As argued by Alberto Sanna in this EMP, common conceptions of how to approach the performance of a core seventeenth-century repertoire, namely the instrumental music of Arcangelo Corelli (1653–1713), deserves closer scrutiny.
He points out a continued tendency to apply conventions associated with eighteenth-century performance practice, which acts as a kind of one-size-fits-all “Baroque” performance style.
The nomenclature on the title page of Corelli’s Op. 5 Sonate a violino e violone o cimbalo has been noted and discussed before (for instance by David Watkin in “Corelli’s op. 5 sonatas: ‘violino e violone o cimbalo’?”, Early Music, 24/3 (1996), 645–63).

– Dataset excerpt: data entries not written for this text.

r2SCAN+D3(BJ) gives monoclinic TlInCl6 (C2) (-1.2% biaxial strain parallel to (001)) a conduction-band effective mass of 0.84 mₑ. GGA-PBEsol predicts that tetragonal LuNbO4 (I4_1/a) (in the unit cell of LuBiO4) has a conduction-band effective mass of 2.00 mₑ.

Simulation summary

According to hybrid DFT (HSE06), the (110) facet of niobium titanium carbide (Nb<sub>2</sub>Ti<sub>3</sub>C<sub>5</sub>) (C2/m) (8.7 Å film) (remark: doubtful: it includes the strain energy of another functional's geometry) has a surface energy of 3.8 J/m².
At the DFT-PBEsol level, the (001) facet of PuSi (plutonium monosilicide) (Pnma) (8.4 Å film) shows a surface energy of 1.5 J/m².
According to SCAN+rVV10, the (001) facet of iridium platinum boride (IrPt<sub>2</sub>B<sub>2</sub>) (C2/m) (10.8 Å film) (remark: doubtful: it includes the strain energy of another functional's geometry) has a surface energy of 1.9 J/m².
According to GAM, the (11-20) surface of CoPd3 (R-3m) (5.4 Å film) has a surface energy of 1.4 J/m².
According to DFT (r2SCAN), the (010) facet of TiRb<sub>2</sub>Br<sub>4</sub>I<sub>2</sub> (C2/m) (15.0 Å film) has a surface energy of 0.1 J/m².
According to DFT (r2SCAN), the (010) facet of LaAsS (Pnma) (7.9 Å film) has a surface energy of 0.9 J/m².
At the DFT (r2SCAN) level, the (110) facet of niobium nitride (Nb<sub>4</sub>N<sub>5</sub>) (I4/m) (4.8 Å film) shows a surface energy of 2.3 J/m².
According to WC, the (001) facet of PdTeI (P4<sub>2</sub>/mmc) (8.4 Å film) (remark: doubtful: it includes the strain energy of another functional's geometry) has a surface energy of 0.2 J/m².
At the DFT-PBEsol level, the (010) facet of rhodium(III) oxide(II) (5.2 Å film) shows a surface energy of 1.7 J/m².
At the hybrid DFT (HSE06) level, the (1 0 0) surface plane of CaMnNiP₂ (I4̄m2) (5.7 Å slab) (remark: doubtful: it includes the strain energy of another functional's geometry) shows a surface energy of 0.7 J/m².
According to PET-MAD-S 1.6 (machine-learned potential), the (100) facet of intermetallic La<sub>2</sub>Ni<sub>2</sub>In (P4/mbm) (11.3 Å film) has a surface energy of 1.0 J/m².
At the r2SCAN+SOC level, the (11-20) facet of intermetallic BaAgZn<sub>2</sub> (R-3m) (9.0 Å film) shows a surface energy of 0.7 J/m².
At the DFT-PBEsol level, the (001) facet of intermetallic Fe<sub>2</sub>Co<sub>3</sub>Pt<sub>4</sub> (C2/m) (7.5 Å film) shows a surface energy of 2.7 J/m².
At the DFT (LDA) level, the (111) facet of lanthanum indium nitride (La<sub>6</sub>In<sub>2</sub>N) (Fm-3m) (11.6 Å film) (remark: doubtful: it includes the strain energy of another functional's geometry) shows a surface energy of 0.9 J/m².
At the hybrid DFT (HSE06) level, the (11-20) facet of LaLuO<sub>3</sub> (lanthanum lutetium oxide) (P6<sub>3</sub>/mmc) (3.8 Å film) shows a surface energy of 1.0 J/m².
According to DFT-PBEsol, the (10-10) surface of Sc3NiAl5 (P-62m) (17.3 Å film) has a surface energy of 1.6 J/m².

Sanna takes the matter a step further by drawing attention to the way Corelli’s collection belongs to the repertoire of seventeenth-century Italian duos, in which parts for instruments whose function was to provide harmonic support (harpsichord, theorbo), were usually provided separate from the string bass.
However, there remains a reluctance to take on board the conclusion that Corelli intended this music for violin and violoncello duo, or for violin and harpsichord as a second option (the term violone was used to indicate an 8-foot string bass instrument tuned to C-G-d-a).
Provocatively, we could attribute this to the way the discipline is structured, since professional lives continue to thrive on specialism in “Baroque” music, and all that entails from the point of view of marketing, and how music is taught in universities.